Most Bay Area counties make fast work of recounts

Pasco County is finished, and so is Pinellas, but other Bay Area counties are still hard at work completing a state-mandated vote recount before the 3 p.m. Thursday deadline.

In Hillsborough County, they’re still counting votes.

“We’re going through a lot of ballots. We’ve got over 527,000 ballots we’ll be processing in this recount,” said Craig Latimer, the supervisor of elections.

Pinellas County had 438,000 ballots to recount.

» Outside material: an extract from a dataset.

Calculated properties

[GGA-PBE] Cs2TlBiBr6 (space group Fm-3m), biaxially strained by -1.6% in the (001) plane: mass per unit volume = 4.471 g/cc, ⟨dNN⟩ = 3.156 Å, shortest Br–neighbor distance in the first coordination shell = 2.854 Å, d_max from Br to its first coordination shell = 3.192 Å, relative change in the (001) interplanar spacing = 0.468 %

“They went through our scanners, and they did so at about a rate of 30,000 an hour,” said Dustin Chase, spokesperson for the Pinellas County Supervisor of Elections. “It’s an incredible rate.”

But things are going slower in Manatee County.

“We plan on being done [Wednesday,]” said Supervisor Michael Bennett. “That will give us all of Thursday in case we run into a glitch.”

It’s already happened once with a programming error. Manatee’s machines were not processing overvotes correctly.

"When we looked at the numbers coming out, we said, you know what, this isn't right,” Bennett said. “Something is wrong."

It set them back three hours.

In the end, supervisors don’t expect drastic changes from the machine recount. In Pasco, Andrew Gillum gained two votes in the governor race. Rick Scott lost two in the Senate race.

Pinellas is expecting more of the same.

"There have been provisional ballots that were added, and mail ballots that have been added, but we don't expect the results to change,” Chase said.